Buheilo takes control, shepherding the passengers up the main street. "There is a good hotel here. The bus will not move until morning."
The hotel is horrible. Rain is thundering down on the leaky tin roof. There is mud everywhere. I'm shown 'the best room' and it's full of cockroaches. I open the door to the bathroom and find a cow in there. It has got in through a broken door to the outside and now refuses to move, glowering at me.
In despair I go to the bar in time to see a woman attack a man with a Fanta bottle. Onlookers wrestle her to the floor. I ask the manager to deal with the cow in my bathroom, then set about drinking myself into a stupor. The tipple of choice is tej, beer made from honey, or araki for real emergencies. I drink araki. A flea bites my hand. The floor is alive with crickets and ants. Above all the noise there is wailing music, like a long drawn-out moan of absolute dejection.
Buheilo is smiling dreamily. "Lovely music." We drink on, joined by others. There is, at least, in all this squalor, a little camaraderie. I buy more araki and the camaraderie gets stronger.
The bus driver comes in and says, "We will leave at eleven thirty."
I go to my room. The cow has gone. I sit waiting. At eleven I go and knock on Buheilo's door. Time to go! He comes out, "Kevin, it is time for sleep." I have forgotten that the Ethiopian clock is different. Eleven thirty is dawn. I still have a night to get through. It is sheer hell. Fleas. Cockroaches. Mosquitoes. Rain. Mud. At two o'clock the cow comes back, bringing a friend. At three I chase them out and step in a cow pat. The man in the next room is having sex with a prostitute and the bed is banging against the wall.
At dawn I have not slept at all.
During the night the bus has been revived. After departure the Somali behind me starts telling more jokes. "Siad Barré dies and goes to Judgement. God shows him the various options. In one room Saddam Hussein is being tortured with fire. Barre says, "Well, not that one, thanks." In the next room the Ayatollah Khomeini is being repeatedly drowned in alcohol, screaming and choking. Barre says, "I'd rather not". God says there is only one more choice. He opens a door and there is Yasser Arafat making love to Madonna."
Everyone knows Yasser Arafat, the Palestinian leader with blotchy face and unattractive puffy lips, but some need to be told who Madonna is, the blonde sex goddess encased in corsetry who embodies everything indecent, and therefore attractive, about The West.

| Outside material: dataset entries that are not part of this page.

Calculated properties

We ran r²SCAN on Sr₄PBiO (space group I4mm) and found that its lattice constant a is 4.885 Å, its lattice constant c is 17.26 Å, its density is 4.890 g/cm³ and its mean distance to the nearest neighbour is 2.757 Å.
When Al3PAs2 (space group P63mc) is calculated with r²SCAN, the lattice constant a is 3.956 Å, the lattice constant c is 19.52 Å, the density is 3.285 g/cm³, the mean distance to the nearest neighbour is 2.413 Å, the shortest distance from As to its first shell of neighbours is 2.437 Å and the longest distance from As to its first shell of neighbours is 2.465 Å.
We ran r²SCAN on ZnBaTe₂O₇ (space group Ama2) (pressure: 7.5 GPa) and found that its lattice constant a is 5.511 Å, its lattice constant b is 14.56 Å, its lattice constant c is 7.208 Å, its density is 6.543 g/cm³, its mean distance to the nearest neighbour is 1.970 Å and its shortest distance from Ba to its first shell of neighbours is 2.710 Å. In the lab, ZnBaTe2O7 (Ama2) shows a = 5.55, b = 15.316, c = 7.31 Å (296 K, diffraction, on the paper's own axes).
When O3-MoLiO₂ is calculated with r²SCAN, the lattice constant a is 2.769 Å, the lattice constant c is 16.07 Å, the density is 6.299 g/cm³, the mean distance to the nearest neighbour is 2.069 Å and the mean distance from Mo to its 6 nearest neighbours is 2.119 Å. When it is measured, a = 2.866, c = 15.474 Å (neutron powder diffraction).
When zircon-type ScVO4 (space group I41/amd) is calculated with r²SCAN, the lattice constant a is 6.798 Å, the lattice constant c is 6.132 Å, the density is 3.748 g/cm³, the mean distance to the nearest neighbour is 1.778 Å and the shortest distance from V to another atom is 1.707 Å. In the lab, ScVO4 (I41/amd) shows a = 6.788, c = 6.139 Å (296 K, diffraction) and a density of 3600 kg/m³, or 3.6 g/cm³.
When NiAs-type scandium monotelluride (space group P6₃/mmc) is calculated with GGA-PBEsol, the lattice constant a is 4.047 Å, the lattice constant c is 6.942 Å, the density is 5.821 g/cm³ and the mean distance to the nearest neighbour is 2.910 Å. Measurements on it find a = 4.12, c = 6.748 Å (NiAs type, 298 K) and a density of 5.65 g/cm³ (hexagonal, 298 K).
When Rh5Ni (space group P4/mmm) (at 4 GPa) is calculated with r²SCAN, the lattice constant a is 2.668 Å, the lattice constant c is 10.97 Å, the density is 12.19 g/cm³, the mean distance to the nearest neighbour is 2.605 Å and the mean distance from the Ni site to its 12 nearest neighbours is 2.584 Å.
When TaZr₂SiC₄ (space group P3m1) ((112̄0) in-plane biaxial strain of +3%) is calculated with r²SCAN, the lattice constant a is 3.465 Å, the lattice constant c is 11.73 Å, the density is 6.144 g/cm³, the mean distance to the nearest neighbour is 2.063 Å, the shortest distance from C to its first shell of neighbours is 2.001 Å and the longest distance from C to its first shell of neighbours is 2.243 Å.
Computed values

crystal	space group	method	volume [Å³/atom]	experimental value
ceria (CeO$_{2}$)	Fm$\bar{3}$m, cubic	HSE	13.1	volume = 13.18 Å³/atom (298 K, diffraction)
crystal	system	theory	remark	activation energy of the reaction from the adsorbed state, from the local Arrhenius slope at 250 °C [eV]	log10 of the prefactor of the reaction from the adsorbed state in s⁻¹ at 250 °C	log10 of the forward rate constant from the adsorbed state (s⁻¹) at 250 °C	log10 kr (reverse reaction, kr in s⁻¹) at 250 °C	log10 of the reaction probability at 250 °C
a-SiO₂ (4.1 OH/nm²)	reaction C5H9O2* + H2 → tBuCOOH + H* at a full inhibitor layer of pivalic acid (bound by tBuCOOH + OH* → C5H9O2* + H2O; 2.8 per nm²), 1.45 nm² cell, gas at 10 Pa	transition-state theory on r2SCAN+rVV10	this method missed its lab check on layers' densities and losses; one patch of a glass that a learned potential made; the slab has a lower form	1.88	9.8	-8.2	2.1	-20.8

Within optB88-vdW//rev-vdW-DF2, MoO₂Br₂ on Mo(110) with 5.3 preadsorbed Br atoms per nm² (surface cell area 1.12 nm²) (remark: the same calculation in rev-vdW-DF2 missed its lab check on clean surfaces; the layer rearranges into a higher form than its reference, and a lower one may exist; it may split as it lands) is found to have a change in adsorption energy from the clean surface (positive if weaker) of 1.85 eV. Within rev-vdW-DF2, O* on Ru(10-15) with 5.9 pre-adsorbed O* per nm² (surface cell area 1.69 nm²) (remark: this method missed its lab check on clean surfaces; the search may have missed a lower arrangement of the layer; the clean surface's cell may differ in width) is found to have a change in adsorption energy from the clean surface (positive if weaker) of 0.78 eV.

Q: What does RPBE//r²SCAN+rVV10 give for a full inhibitor layer of aniline (bound by aniline → C6H6N* + ½ H2) on clean Cu(110) surface (1.08 nm² cell, 3.7 molecules per nm²) (remark: r2SCAN+rVV10 missed its lab check on layers' densities and losses)?
A: The mean reaction energy, ΔE_rxn, per molecule is 0.51 eV and the ΔE for re-adding the most weakly bound molecule to the layer is 0.59 eV.

Task: estimate the r²SCAN+rVV10 result for a full inhibitor layer of p-toluidine (bound by toluidine → C7H8N* + ½ H2) on clean Ru(0001) surface (1.57 nm² cell, 1.9 molecules per nm²) (remark: this method missed its lab check on layers' densities and losses).
Answer: mean reaction energy, ΔE_rxn, per molecule -2.86 eV and ΔE for re-adding the most weakly bound molecule to the layer -2.76 eV

Q: What does r²SCAN+rVV10 give for a full inhibitor layer of pentanenitrile (bound by BuCN → C5H8N* + ½ H2) on clean Mo(110) surface (1.54 nm² cell, 2.6 molecules per nm²) (remark: this method missed its lab check on layers' densities and losses)?
A: The mean reaction energy, ΔE_rxn, per molecule is -3.09 eV and the ΔE for re-adding the most weakly bound molecule to the layer is -2.56 eV.

Q: What does r²SCAN+rVV10 give for a full inhibitor layer of aniline (bound by aniline + OH* → C6H6N* + H2O) on amorphous HfO2 with 6.7 OH per 100 Å² of surface (1.19 nm² cell, 4.2 molecules per nm²) (remark: this method missed its lab check on layers' densities and losses; one patch of a glass that a learned potential made; the full layer is unfavourable at 200 °C and 100 Pa)?
A: The mean reaction energy, ΔE_rxn, per molecule is 0.38 eV and the ΔE for re-adding the most weakly bound molecule to the layer is 0.74 eV.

Simulation summary

Crystal; Space group; Case; Method; Substitution energy [eV]
anatase-type ZrO2; -; Nb on the Zr site (Nb_Zr), 1 in every 10 substituted; SevenNet-l3i5 (machine-learned potential); 2.64
cubic Si7Ge; P-43m; P on the Ge site (P_Ge), 1 in every 4 substituted; PET-OMat-S (machine-learned potential); -0.01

Computed values

When ZrI4 adsorbed on α-cristobalite SiO2(101) with 4.9 single silanols per nm² (coverage 0.61 per nm², intact) is calculated with rev-vdW-DF2//r2SCAN+rVV10 (remark: the same calculation in r2SCAN+rVV10 missed its lab check), the adsorption energy (negative if bound) is -0.87 eV.
We ran ωB97M-V//r2SCAN+rVV10 on PhSH adsorbed on amorphous Al2O3 with 7.2 OH per nm² (coverage 0.90 per nm², intact) (remark: not checked against measurements; one small patch, and a learned potential made the glass; the surface is metastable, as it has a lower form) and found that its adsorption energy (negative if bound) is -1.13 eV.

gaseous CHF=CH (name: 2-fluorovinyl radical) was studied in binary-encounter-Bethe (BEB) theory on Hartree-Fock orbitals with an ωB97M-V threshold (remark: not checked against measurements), where its electron energy at the peak of the ionization cross section equals 91 eV.
A Ga monovacancy (V_Ga) in zinc-blende GaAs in F-43m, no. 216 (charge 0, spin 3/2, about C3v symmetry, nucleus: As with 3 Ga at 2.45 to 2.46 Å, 3.85 Å from the atom with the most spin, mean of 3 alike) was studied in PBEsol on HSE06 geometries (remark: not a gapped ground state in this method; rough, as it's sensitive to the k-mesh), where its quadrupole coupling eQVzz/h of ⁷⁵As equals 17.3 MHz.
wurtzite AlN co-doped with Li (12.5% of cation sites) and P (12.5% of cation sites) (cell and ions relaxed to zero stress, single Al36Li6P6N48 SQS cell) was studied in DFT (r2SCAN) (remark: the same calculation in r2SCAN+rVV10 missed its lab check), where its electromechanical coupling kt² equals 7.3 %.
The initial uptake of Hf(NO3)4 after the inhibitor aniline (100 Pa; a full layer wherever it stays) on pristine W(110) compared to a-SiO2 with a surface OH density of 4.1 per nm² (precursor pressure of 10 Pa) was studied in transition-state theory on r²SCAN+rVV10 (no better than guessing on published processes) (remark: this method missed its lab check on sticking probabilities; first steps on ideal surfaces, not a film's selectivity; one patch of a glass that a learned potential made; the slab has a lower form; this approach missed its lab check on selectivity; uptake on W(110) is rough), where its log10 of the uptake rate on W(110) over that on SiO2 (250 °C) equals 2.6 and its log10 of the uptake rate on W(110) over that on SiO2 (350 °C) equals 3.2.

compound; space group; case; method; E_form [eV]
Co3Ga2Al; P4/mmm; neutral Co_{Al}, 24-atom host supercell, chemical potentials taken from the elemental phases; PBEsol; 1.85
DFT results

Cr3Ge2 (chromium germanide) (space group P-6m2, hexagonal) by PBEsol -> mean density of states in a window of roughly ±0.2 eV centred on EF 0.694 states/eV per atom, GH 72.02 GPa, modulus of elasticity (Hill average) 192.4 GPa, C11 304.2 GPa, C12 174.2 GPa, C13 107.7 GPa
At the HSE06 on r2SCAN geometries level, a Ga atom (bonded to 4 O; 3.37 Å from the defect) at an O vacancy holding one H (charge -1; as H on metal; the missing O was bonded to 2 In and 2 Zn; nearest metals Zn at 2.1 Å, In at 2.2 Å, In at 2.3 Å, Zn at 2.3 Å and Ga at 3.4 Å) in amorphous InGaZnO₄ with a low mass density of 5.24 g cm⁻³ (remark: such values missed their lab check; a learned potential made the glass; it may ionize in a larger cell; metals trap two of the electrons, and in HSE06 such forms are almost never as stable as charge +1) shows a quadrupole coupling C_Q of ⁷¹Ga of 17.6 MHz.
compound, symmetry, method, second-order elastic constant C11 [GPa], second-order elastic constant C12 [GPa], second-order elastic constant C13 [GPa], second-order elastic constant C22 [GPa], second-order elastic constant C23 [GPa], second-order elastic constant C33 [GPa]
AgAlP2S6, C2, r²SCAN+rVV10 and r²SCAN, 124, 45.3, 5.5, 125, 6.3, 35.6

Computed values

[r²SCAN] silver orthosilicate in P4_2/n, (001) slab, 4.6-Å-thick slab: calculated direct gap Eg,dir = 0.900 eV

The Somali continues. "Siad Barre smiles and says, "Yes, please, I'll have that one." God laughs. He asks if Barré is sure. "You do realize that this room is Madonna's punishment?"
I am so tired that sleep comes like tiny electric shocks. And each time my forehead smacks the seat in front. The bus breaks down. I mean mechanically rather than emotionally. At Kalubi the driver announces that he can't continue. He will hitchhike to Dire Dowa for spare parts. I sleep where I sit. When I wake the afternoon is golden and sunset approaching. The road ahead will shut at nightfall because of bandits.
"There is a good hotel," says Buheilo. I start screaming uncontrollably, inwardly at least.
At that moment an enterprising mini-bus driver pulls up. He is offering to drive the last 80km - for an exorbitant price.
"Our driver will be back in one hour," says Buheilo, over-optimistically. "Maybe half an hour." We both know this is an outright lie. The driver will not be back before morning.
Buheilo remonstrates with everyone who is tempted to leave. He wants to keep the group together. We have become family, he says, together in adversity, sharing our food and our challenges. But I have the money and I cannot bear the thought of another horrible hotel. I get in the minibus.
As we drive away I look back to wave at Buheilo and see the faces of those left behind. Their expression is haunting: not jealous, not happy, not even resentful, just a simple acceptance. The millionaire had the money. The millionaire left. They always do.
Amazing storytelling thank you!
Entertaining tale for your readers though I can imagine you were at your wits limit by the end of it. When you think the sojourn in that "hotel" could not surprise you even more, it does. Have you visited east Africa again during the past decade?